**Problem to work on**
In the forum excerpt, which Thirties poet does hypostomus say both hypostomus and Jack admire and emulate?

**Source extract**
Of course not. Lewis Carrol did! Just a test. You passed. I could have said it was Baudelaire in translation and nobody would have known the difference.
Quote from hypostomus:
You can tell that Jack and I are both "of an age" because we both admire and emulate the Thirties poet Ogden Nash. Note how both our styles ring of Nash:
"Twas brillig
and the slithy toves
did gyre and gymbal
on the wave."
Quote from Trader666:
Yes I did read the part where you said the CREDIT MARKET and of course I was being sarcastic about applying the Hershey method. But don't tell me: "I regularly run my stochastic models for Interest Rate risk (vasicek), Bond Recovery Rates, and Credit Spread Premiums (GARCH(1,1))" and then say you're not forecasting / predicting anything.
Quote from Trader666:
On our backtests differing, there's no way you'll get a positive result by testing only what's in Jack's "Tomorrow's Paper Today" document, which is what I tested. Are you saying you introduced no ADDITIONAL conditions?

**Supplied entries**
First-principles data

| formula | space group | system | functional | remark | result |
|---|---|---|---|---|---|
| clean surface of InGaZnO4 in the amorphous phase | - | C atom (in C2H3O2; bonded to 3 H and C) of reacted acetic acid (split into C2H3O2 (on In and Zn) and H (on O)), at a coverage of 0.86/nm² | r2SCAN ΔSCF on r2SCAN+rVV10 geometries | not checked against measurements; one small patch, and a learned potential made the glass; other products may be lower | BE(C 1s) − BE(C 1s, C bonded to 3 H and C in AcOH gas) -0.40 eV; C 1s chemical shift in the initial-state approximation, referenced to carbon bonded to 3 H and one C in the free AcOH molecule 0.85 eV; core-hole screening contribution to the C 1s binding energy shift with respect to C bound to 3 H and another C in gaseous AcOH -1.25 eV |
| a free-standing (011) film of 8 cation layers cut from polar orthorhombic (Pca21) Hf0.5Zr0.5O2 | - | polar axis c, Hf and Zr in alternate planes, with 5 H2O taken up on each face per 37 Å² cell | PBEsol on r2SCAN+rVV10 geometries | not checked against measurements; includes the effect of the field from its faces' net charge | slab energy in excess of the bulk crystal and free H2O at 0 K, divided by the total area of both surfaces -0.754 J/m^2; E − E_ref (ref.: bulk monoclinic P21/c with isolated H2O at 0 K) -165.2 meV per cation |
| m-HfO2 | - | N–N complex (N_O–N_O), charge +1, spin 1/2, on the O site with 3 Hf at a mean 2.08 Å and the O site with 3 Hf at a mean 2.08 Å, about C1 symmetry, nucleus: Hf with 6 O at 2.06 to 2.27 Å and 1 N at 2.20 Å, 3.01 Å from the atom with the most spin | r2SCAN on HSE06 geometries | - | ∫(ρ↑ − ρ↓) dV over the atom's Voronoi cell 0.032 electrons |
| perovskite CaTiO3 with 1 Al for Ti and 1 Nb for Ti in 8 formula units | - | lowest arrangement found, stress-free, space group P-1, pseudocubic axes a ≤ b ≤ c | PBEsol | the same calculation in r2SCAN+rVV10 missed its lab check | soft-mode frequency along the a axis 51 cm^-1; soft phonon frequency for polarization along b 60 cm^-1; soft-mode frequency along the c axis 51 cm^-1; fraction of the a-axis ionic permittivity due to the soft mode 0.26; b-axis soft-mode contribution normalized to the b-axis ionic dielectric constant 0.62; soft-mode fraction of the ionic dielectric tensor component ε_ion,cc 0.72 |
| gas-phase reaction AuMe3(PMe3) + NH3 → AuMe2(NH2)(PMe3) + CH4 | - | - | PBE0-D3(BJ) | - | size of the imaginary frequency along the reaction coordinate at the transition state 183 cm^-1; dTS(N-H), breaking bond 1.043 Å; dTS(Au-C), breaking bond 2.799 Å; TS C-H bond distance (bond being made) 1.999 Å; TS Au-N bond distance (bond being made) 2.233 Å |
| the reaction Mo((CH3)3CN)2(N(CH3)2)2* → Mo((CH3)3CN)(N(CH3)2)2* + (CH3)3CN* on Mo(110) precovered with 9.1 O per nm² | - | 1.75 nm² cell | optB88-vdW//rev-vdW-DF2 | the same calculation in rev-vdW-DF2 missed its lab check on clean surfaces' barriers | reverse barrier referenced to the products adsorbed separately 2.66 eV; apparent activation energy relative to the gas-phase reactant -2.68 eV |
| amorphous Y2Si2O7 | - | reaction Y-O + H2O → Y-OH + H-O of one molecule with one Y-O bond, at one 2.37 Å bond picked as typical, with the attacked Y bonded to 7 O, and the leaving O to 1 Si and 2 Y at angles of 87° and 129° to the bond, in the product | r2SCAN+rVV10 | a learned potential made the glass; other bonds change too; the attacked bond doesn't fully break | Bader atomic charge Q of the attacked yttrium centre 2.30 e; AIM charge on the departing oxygen atom -1.43 e; net atomic charge of the molecule's O from Bader analysis -1.36 e; AIM charge on the hydrogen atom being transferred 0.62 e |
| bare Si(001)-2×1 | - | band of the antisymmetric Si-H stretch of SiH2 bonded to Si (mixed with the Si-H stretch of SiH2 bonded to Ge and Si; one mode per cell) at the reacting site after the step Si2H6(g) → Si2H5* + H* (at the two atoms of one dimer (bare Si and bare Ge)), supercell cross-section 2.4 nm² | rev-vdW-DF2 | the product may have lower forms | harmonic frequency 2147 cm^-1 |
| a free-standing (112) film of 10 cation layers cut from tetragonal (P42/nmc) ZrO2 | - | indexed on a 3.6 × 3.6 × 5.2 Å cell, bare | r2SCAN+rVV10 | not checked against measurements | surface energy per unit area (mean of both faces) 1.9 J/m^2; excess energy over the monoclinic bulk crystal (space group P21/c) 501.2 meV per cation; energy of the parent bulk crystal relative to the bulk monoclinic (P21/c) phase 60.9 meV per cation; absolute value of the vacuum-level discontinuity across the film 0.00 eV |
| Rh | No. 225 | free-standing 1.32 nm thick (111) film, 6 ML, T = 300 K, I ∥ [10-1] | PBEsol + non-self-consistent spin-orbit coupling on rescaled r2SCAN geometries | not checked against measurements; functionals differ widely on its moments | ballistic Landauer conductance per width 31.8 G₀/nm; area-normalized ballistic conductance 1.88 ×10¹⁵ S/m²; ballistic conductance per unit area normalised by its bulk value 0.823; conductivity ratio σ/σ_bulk assuming equal, constant relaxation times 0.635 |
| gaseous Al(CF3)Cl2 | - | name: dichloro(trifluoromethyl)aluminium | binary-encounter-Bethe (BEB) theory on Hartree-Fock orbitals with an ωB97M-V threshold | not checked against measurements | σ_max (total electron-impact ionization) 11.9 Å²; electron ionization (EI) cross-section peak energy 88 eV |
| the aqueous cleavage of the Si-N bond of Si(OSi(OH)3)(OH)2-NHSiH3 (a cluster model of nitride with silica on it) by F⁻ | - | 3 further explicit waters, etchant at 1 mol/L, associative path | r2SCAN-D4/SMD//B3LYP-D4 | this method missed its lab check | Gibbs free energy of association of the separated reactants into the reactant complex at 25 °C -11.4 kJ/mol; activation free energy from the separated reactants to the first transition state (Si–F bond formation) at 25 °C 20.4 kJ/mol; ΔG for forming the first intermediate, an adduct, from the separate reactants at 25 °C 9.3 kJ/mol; ΔG(separated reactants → TS2) at 25 °C with 2 H transfers in TS2 33.9 kJ/mol; G_rel of intermediate 2 (adduct, 25 °C, reference: reactants at infinite separation) 14.3 kJ/mol; ΔG(separated reactants → Si-N cleavage TS3) at 25 °C 21.0 kJ/mol |
| single Cs atom on freestanding pristine monolayer PtSe2 in the 1T phase | - | - | rev-vdW-DF2 on r2SCAN+rVV10 geometries | the same calculation in r2SCAN+rVV10 missed its lab check; may not be converged | energy at the top of the pass-through barrier, relative to the atom far from the sheet 3.68 eV |
| the reaction cyclo[CCH(O)CH2CHCHCH]* + O* → cyclo[CCH(O)CHCHCHCH]* + OH* on Ru(10-11) | - | - | harmonic transition-state theory on optB88-vdW//rev-vdW-DF2 | the same calculation in rev-vdW-DF2 missed its lab check on barriers; a much lower path may exist | log10(kf/s⁻¹) at 200 °C, per site at unit coverages -2.8; log10(kf/s⁻¹) at 300 °C, per site at unit coverages 0.1; log10(kf/s⁻¹) at 400 °C, per site at unit coverages 2.1; common logarithm of the rate constant of the back reaction in s⁻¹ per site, at 300 °C and unit coverages 0.9 |
| amorphous mixed oxide of indium, gallium and zinc in the atomic proportions 2:2:1 | - | Ga atom (bonded to 4 O; 2.27 Å from the defect) at interstitial H (charge +1; as a hydroxyl; nearest metals Ga at 2.3 Å, Ga at 2.3 Å, Zn at 2.4 Å, Zn at 2.5 Å and In at 2.6 Å) | HSE06 on r2SCAN geometries | such values missed their lab check; a learned potential made the glass; includes a lasting rearrangement of the glass | C_Q(⁷¹Ga) 18.2 MHz |
| NiSi2(111) slab with one Ta atom substituted at the Ni site 3.8 Å below its Si-terminated surface | - | - | RPBE on rescaled rev-vdW-DF2 geometries | the same calculation in rev-vdW-DF2 missed its lab check on pure metals; a whole plane shifted sideways, so it may depend on the slab's size | Ta_Ni defect formation energy (μ_Ta from solid Ta, μ_Ni from ferromagnetic bulk Ni) 2.51 eV |
| zinc-blende InP | F-43m | interstitial H, charge -1, atom: P with 4 In at 2.53 to 2.56 Å, 3.0 Å from the defect | PBEsol ΔSCF on r2SCAN geometries | such values missed their lab check, which had only other elements; one k-point can split like atoms by about 0.3 eV | P 2p binding energy shift with respect to the pristine bulk -0.40 eV |
| an isolated pair of neutral Se and Pb atoms | - | lowest electronic state found, head-on collision, by centre-of-mass energy | scalar-relativistic LDA | not checked against measurements | classical turning point at 300 eV 0.950 Å; classical turning point at 1000 eV 0.706 Å; classical turning point at 3000 eV 0.515 Å |
| an adlayer of atomic Cl on Mo/Si-terminated tetragonal MoSi2(110) | - | 1.25 nm² cell | r2SCAN+rVV10//rev-vdW-DF2 | not checked against measurements | average formation energy per adsorbate at a coverage of 10.4 nm⁻², relative to gas-phase Cl2 -1.81 eV; average formation energy per adsorbate at a coverage of 11.2 nm⁻², relative to gas-phase Cl2 -1.67 eV |
| WSi2 | I4/mmm | free-standing 1.28 nm diameter [001] nanowire, 75 atoms per repeat, as W25Si50 | PBEsol on rescaled r2SCAN geometries | - | N(EF) 0.440 states/(eV atom) |
| ScSi(010) surface reaction cyclo[CH(SiI)CHCHCHCH](ad) → cyclo[CH(Si)CHCHCHCH](ad) + I(ad) (Sc/Si-terminated, axis convention c < a < b) | - | - | r2SCAN+rVV10//rev-vdW-DF2 | not checked against measurements; the program warned about an electronic state | energy of reaction with all species adsorbed separately -1.88 eV |
| Au on Pt's site beside a vacancy of Se in free-standing monolayer 1T-PtSe2 | - | - | HSE06 | such sites, shapes and spins missed their lab check | d_min(Au–Se) in charge state 0 2.49 Å; net Bader charge of Au in the 0 charge state 0.15 e; d_min(Au–Se) in charge state -1 2.47 Å; net Bader charge of Au in the -1 charge state 0.16 e |
| gaseous Co(SiCl3)(CO)3 | - | name: tricarbonyl(trichlorosilyl)cobalt | ωB97M-V without VV10//ωB97X-D3(BJ) | not checked against measurements | rotationally averaged electronic polarisability in the static limit 20.6 Å3 |
| oxygen vacancy (V_O) close to the interface between amorphous HfO2 and amorphous InGaZn4O7 | - | 5.5 Å into the amorphous HfO2 from interface 2, total charge +2, reaction: H in the O vacancy + H on a nearby anion → the vacancy + H2 | r2SCAN + harmonic transition-state theory | one path at one site in one model; the H2 is bound to the site; more than one step, with one saddle converged; the reactants have a lower arrangement; only H's modes are counted; no tunnelling; not checked against measurements | forward H/D kinetic isotope effect at 125 °C 3.3; forward H/D kinetic isotope effect at 400 °C 2.1 |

**The completed task**
Ogden Nash